# [ABOUT THIS EXERCISE]
Exactly as they appear below, repeat the lines from the one with "Ti 4.228 5.087 9.264" through the one with "H 4.902 10.069 12.168", and no others.

Data extracted from a collection:
============================================================

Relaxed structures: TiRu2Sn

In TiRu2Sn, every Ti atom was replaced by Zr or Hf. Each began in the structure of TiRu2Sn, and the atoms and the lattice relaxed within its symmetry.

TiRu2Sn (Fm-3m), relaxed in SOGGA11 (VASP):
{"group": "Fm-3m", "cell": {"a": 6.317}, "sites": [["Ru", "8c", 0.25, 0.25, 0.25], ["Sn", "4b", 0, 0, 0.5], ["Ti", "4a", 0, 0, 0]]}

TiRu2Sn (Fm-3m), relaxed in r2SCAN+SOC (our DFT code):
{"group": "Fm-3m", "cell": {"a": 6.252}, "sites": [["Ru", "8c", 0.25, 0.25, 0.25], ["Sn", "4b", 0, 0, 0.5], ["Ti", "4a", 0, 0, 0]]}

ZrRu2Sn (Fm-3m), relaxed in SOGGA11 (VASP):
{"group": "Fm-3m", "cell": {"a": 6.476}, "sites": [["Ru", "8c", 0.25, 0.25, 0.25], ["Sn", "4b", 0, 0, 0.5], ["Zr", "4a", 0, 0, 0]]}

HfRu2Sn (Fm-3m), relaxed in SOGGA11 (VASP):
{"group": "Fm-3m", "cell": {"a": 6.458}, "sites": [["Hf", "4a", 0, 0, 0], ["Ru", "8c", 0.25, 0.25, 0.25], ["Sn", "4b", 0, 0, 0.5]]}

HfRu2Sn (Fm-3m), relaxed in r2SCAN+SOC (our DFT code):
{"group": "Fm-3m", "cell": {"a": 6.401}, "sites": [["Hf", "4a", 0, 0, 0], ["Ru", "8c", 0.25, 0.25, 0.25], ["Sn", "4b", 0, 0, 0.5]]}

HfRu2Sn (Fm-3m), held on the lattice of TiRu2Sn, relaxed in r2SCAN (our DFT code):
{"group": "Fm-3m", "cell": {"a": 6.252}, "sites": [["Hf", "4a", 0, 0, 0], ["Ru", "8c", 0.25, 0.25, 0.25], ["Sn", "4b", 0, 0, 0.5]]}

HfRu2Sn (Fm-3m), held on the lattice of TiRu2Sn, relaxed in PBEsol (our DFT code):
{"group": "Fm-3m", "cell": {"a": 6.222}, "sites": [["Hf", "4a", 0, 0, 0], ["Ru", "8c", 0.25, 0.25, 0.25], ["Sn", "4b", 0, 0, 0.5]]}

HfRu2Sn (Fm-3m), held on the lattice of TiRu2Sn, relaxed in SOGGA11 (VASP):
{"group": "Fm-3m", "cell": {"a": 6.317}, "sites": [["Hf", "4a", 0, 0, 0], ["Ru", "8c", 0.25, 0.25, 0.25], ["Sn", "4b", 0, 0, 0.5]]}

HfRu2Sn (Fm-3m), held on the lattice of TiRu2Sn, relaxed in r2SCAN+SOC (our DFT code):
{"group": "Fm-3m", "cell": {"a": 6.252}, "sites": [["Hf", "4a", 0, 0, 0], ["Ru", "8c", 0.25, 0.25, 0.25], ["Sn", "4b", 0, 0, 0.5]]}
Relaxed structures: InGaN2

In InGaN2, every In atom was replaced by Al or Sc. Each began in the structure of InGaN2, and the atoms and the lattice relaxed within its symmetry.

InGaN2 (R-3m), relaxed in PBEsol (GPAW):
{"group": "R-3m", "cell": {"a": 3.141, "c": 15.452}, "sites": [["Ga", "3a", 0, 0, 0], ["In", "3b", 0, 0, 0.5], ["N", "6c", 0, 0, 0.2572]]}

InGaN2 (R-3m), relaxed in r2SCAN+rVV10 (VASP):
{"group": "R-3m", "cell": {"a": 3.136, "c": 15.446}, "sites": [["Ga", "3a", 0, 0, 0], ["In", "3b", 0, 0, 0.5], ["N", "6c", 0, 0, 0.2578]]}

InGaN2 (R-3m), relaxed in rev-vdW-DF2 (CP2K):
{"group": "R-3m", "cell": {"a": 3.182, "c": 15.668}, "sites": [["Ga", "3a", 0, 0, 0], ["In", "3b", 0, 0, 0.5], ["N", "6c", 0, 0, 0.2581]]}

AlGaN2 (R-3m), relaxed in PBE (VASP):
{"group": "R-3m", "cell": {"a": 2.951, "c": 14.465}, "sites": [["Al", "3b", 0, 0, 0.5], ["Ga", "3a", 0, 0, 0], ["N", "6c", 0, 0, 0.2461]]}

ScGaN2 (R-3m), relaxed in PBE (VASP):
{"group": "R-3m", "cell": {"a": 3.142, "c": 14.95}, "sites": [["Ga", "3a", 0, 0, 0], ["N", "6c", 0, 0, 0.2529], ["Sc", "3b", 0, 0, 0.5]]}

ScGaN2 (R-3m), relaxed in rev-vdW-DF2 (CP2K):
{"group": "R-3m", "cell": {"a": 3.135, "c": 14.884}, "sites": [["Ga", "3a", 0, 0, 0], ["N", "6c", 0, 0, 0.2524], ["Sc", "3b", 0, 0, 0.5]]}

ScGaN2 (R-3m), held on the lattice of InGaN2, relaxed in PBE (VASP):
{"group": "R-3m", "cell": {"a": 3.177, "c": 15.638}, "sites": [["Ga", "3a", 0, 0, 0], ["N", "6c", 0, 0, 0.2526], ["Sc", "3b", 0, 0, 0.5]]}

============================================================

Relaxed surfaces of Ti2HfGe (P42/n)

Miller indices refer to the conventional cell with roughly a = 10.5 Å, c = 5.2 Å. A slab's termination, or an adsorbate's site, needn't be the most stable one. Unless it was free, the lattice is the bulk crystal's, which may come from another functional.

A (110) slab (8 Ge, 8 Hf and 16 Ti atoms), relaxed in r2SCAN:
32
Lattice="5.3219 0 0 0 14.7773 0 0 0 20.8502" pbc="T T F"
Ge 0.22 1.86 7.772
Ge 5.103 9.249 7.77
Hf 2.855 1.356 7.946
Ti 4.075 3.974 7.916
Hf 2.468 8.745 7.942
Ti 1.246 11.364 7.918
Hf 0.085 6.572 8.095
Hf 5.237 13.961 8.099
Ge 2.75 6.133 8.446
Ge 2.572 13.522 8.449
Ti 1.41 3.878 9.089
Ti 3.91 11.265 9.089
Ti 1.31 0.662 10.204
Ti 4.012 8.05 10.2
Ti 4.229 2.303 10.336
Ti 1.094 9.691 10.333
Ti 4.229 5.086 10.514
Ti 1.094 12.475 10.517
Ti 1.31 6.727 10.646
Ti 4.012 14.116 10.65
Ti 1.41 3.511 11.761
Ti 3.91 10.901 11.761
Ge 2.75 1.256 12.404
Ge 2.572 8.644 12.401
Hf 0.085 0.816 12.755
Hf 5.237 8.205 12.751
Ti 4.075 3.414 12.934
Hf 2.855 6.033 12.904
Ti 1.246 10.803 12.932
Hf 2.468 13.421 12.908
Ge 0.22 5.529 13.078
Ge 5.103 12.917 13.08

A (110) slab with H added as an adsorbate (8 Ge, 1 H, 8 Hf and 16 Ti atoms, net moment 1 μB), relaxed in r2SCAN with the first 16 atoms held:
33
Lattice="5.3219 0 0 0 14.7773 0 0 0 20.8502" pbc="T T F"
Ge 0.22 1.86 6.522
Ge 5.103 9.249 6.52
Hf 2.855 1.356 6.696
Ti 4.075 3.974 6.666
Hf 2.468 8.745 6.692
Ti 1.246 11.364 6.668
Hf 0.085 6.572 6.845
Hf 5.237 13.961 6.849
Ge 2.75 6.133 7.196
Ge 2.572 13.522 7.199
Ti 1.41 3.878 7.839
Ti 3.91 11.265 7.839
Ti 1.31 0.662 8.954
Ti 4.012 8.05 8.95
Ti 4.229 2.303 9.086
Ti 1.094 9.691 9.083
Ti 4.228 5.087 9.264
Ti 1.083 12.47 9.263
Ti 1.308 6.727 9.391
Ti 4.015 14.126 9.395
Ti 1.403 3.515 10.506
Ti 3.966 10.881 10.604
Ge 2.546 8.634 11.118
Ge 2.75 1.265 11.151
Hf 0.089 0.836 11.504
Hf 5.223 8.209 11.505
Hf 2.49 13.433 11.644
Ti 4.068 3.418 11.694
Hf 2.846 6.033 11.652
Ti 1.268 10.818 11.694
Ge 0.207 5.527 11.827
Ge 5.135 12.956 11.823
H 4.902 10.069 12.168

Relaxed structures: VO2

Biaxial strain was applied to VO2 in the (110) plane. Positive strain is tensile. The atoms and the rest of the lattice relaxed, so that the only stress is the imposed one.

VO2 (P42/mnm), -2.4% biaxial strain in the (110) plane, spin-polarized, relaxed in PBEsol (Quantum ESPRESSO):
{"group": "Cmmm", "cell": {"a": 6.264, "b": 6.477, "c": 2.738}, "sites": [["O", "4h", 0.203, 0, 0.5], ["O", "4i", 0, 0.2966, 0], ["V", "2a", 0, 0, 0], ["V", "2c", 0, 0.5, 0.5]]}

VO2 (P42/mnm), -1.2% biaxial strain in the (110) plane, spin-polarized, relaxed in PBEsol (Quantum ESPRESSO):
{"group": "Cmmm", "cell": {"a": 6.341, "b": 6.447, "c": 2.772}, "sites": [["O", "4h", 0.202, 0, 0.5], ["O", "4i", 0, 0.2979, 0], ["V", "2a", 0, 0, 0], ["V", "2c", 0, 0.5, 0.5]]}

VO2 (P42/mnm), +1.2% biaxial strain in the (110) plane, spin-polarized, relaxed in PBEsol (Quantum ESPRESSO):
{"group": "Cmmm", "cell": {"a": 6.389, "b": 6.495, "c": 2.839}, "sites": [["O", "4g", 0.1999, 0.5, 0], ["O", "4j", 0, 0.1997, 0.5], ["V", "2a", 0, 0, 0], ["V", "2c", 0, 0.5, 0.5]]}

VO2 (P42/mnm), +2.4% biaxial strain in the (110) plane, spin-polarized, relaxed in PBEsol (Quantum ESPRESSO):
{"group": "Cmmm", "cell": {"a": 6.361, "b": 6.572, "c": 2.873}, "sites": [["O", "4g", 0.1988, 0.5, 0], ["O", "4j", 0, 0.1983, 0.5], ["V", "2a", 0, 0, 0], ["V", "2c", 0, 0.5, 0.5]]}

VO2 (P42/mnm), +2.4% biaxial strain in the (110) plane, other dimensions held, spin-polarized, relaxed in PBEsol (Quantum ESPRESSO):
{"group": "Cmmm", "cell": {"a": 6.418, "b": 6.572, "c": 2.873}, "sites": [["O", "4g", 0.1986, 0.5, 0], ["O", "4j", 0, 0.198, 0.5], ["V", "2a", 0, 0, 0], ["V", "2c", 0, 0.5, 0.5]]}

============================================================

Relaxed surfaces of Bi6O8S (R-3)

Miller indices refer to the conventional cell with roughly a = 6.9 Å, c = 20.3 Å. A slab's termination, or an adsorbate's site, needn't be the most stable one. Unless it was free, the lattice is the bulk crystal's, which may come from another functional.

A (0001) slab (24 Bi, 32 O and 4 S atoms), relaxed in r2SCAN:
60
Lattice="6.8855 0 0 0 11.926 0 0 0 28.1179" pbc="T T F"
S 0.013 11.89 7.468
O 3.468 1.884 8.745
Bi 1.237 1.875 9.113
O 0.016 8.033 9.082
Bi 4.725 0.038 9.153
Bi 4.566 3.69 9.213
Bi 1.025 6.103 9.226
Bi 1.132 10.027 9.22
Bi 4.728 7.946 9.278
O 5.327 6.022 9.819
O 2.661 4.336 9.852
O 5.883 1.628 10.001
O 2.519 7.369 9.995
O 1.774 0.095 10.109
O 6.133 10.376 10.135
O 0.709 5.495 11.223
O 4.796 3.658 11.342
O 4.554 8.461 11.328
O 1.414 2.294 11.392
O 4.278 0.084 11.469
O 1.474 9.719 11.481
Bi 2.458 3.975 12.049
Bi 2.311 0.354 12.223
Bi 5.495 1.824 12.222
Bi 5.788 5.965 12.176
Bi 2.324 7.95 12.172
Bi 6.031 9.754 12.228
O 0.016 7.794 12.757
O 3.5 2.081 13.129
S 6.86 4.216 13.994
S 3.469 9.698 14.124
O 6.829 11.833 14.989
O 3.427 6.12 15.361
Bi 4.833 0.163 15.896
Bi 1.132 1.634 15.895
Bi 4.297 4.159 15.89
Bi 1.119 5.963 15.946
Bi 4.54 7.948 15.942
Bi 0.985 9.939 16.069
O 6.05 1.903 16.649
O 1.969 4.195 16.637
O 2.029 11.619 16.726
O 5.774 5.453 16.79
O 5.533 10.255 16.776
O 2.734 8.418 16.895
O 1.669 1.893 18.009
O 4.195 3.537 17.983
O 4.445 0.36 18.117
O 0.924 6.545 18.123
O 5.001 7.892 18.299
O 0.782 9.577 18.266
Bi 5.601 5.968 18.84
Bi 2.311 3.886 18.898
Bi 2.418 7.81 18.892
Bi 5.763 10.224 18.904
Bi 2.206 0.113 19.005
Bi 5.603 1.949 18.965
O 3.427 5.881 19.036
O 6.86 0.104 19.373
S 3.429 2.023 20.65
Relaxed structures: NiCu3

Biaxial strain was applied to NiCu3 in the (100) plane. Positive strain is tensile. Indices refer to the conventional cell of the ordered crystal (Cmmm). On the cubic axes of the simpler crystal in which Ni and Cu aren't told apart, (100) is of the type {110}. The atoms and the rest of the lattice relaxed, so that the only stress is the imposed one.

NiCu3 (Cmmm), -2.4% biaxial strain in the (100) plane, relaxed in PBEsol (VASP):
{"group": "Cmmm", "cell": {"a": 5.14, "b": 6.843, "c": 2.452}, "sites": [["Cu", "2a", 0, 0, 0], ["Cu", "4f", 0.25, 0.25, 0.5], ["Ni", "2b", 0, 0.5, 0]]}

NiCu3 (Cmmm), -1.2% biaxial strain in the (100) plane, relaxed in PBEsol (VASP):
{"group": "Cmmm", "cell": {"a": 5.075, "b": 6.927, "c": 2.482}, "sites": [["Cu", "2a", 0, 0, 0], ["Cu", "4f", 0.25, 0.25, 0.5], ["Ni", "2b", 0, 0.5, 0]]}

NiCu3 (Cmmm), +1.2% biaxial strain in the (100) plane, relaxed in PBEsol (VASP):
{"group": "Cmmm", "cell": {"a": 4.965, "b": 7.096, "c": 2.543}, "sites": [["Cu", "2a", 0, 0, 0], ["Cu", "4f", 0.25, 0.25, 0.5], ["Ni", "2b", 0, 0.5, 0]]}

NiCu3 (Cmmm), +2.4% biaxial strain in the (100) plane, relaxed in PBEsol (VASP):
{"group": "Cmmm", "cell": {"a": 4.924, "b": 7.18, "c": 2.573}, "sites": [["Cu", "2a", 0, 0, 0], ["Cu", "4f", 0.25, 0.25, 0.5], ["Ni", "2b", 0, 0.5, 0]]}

============================================================

# [COMPLETED TASK]
Ti 4.228 5.087 9.264
Ti 1.083 12.47 9.263
Ti 1.308 6.727 9.391
Ti 4.015 14.126 9.395
Ti 1.403 3.515 10.506
Ti 3.966 10.881 10.604
Ge 2.546 8.634 11.118
Ge 2.75 1.265 11.151
Hf 0.089 0.836 11.504
Hf 5.223 8.209 11.505
Hf 2.49 13.433 11.644
Ti 4.068 3.418 11.694
Hf 2.846 6.033 11.652
Ti 1.268 10.818 11.694
Ge 0.207 5.527 11.827
Ge 5.135 12.956 11.823
H 4.902 10.069 12.168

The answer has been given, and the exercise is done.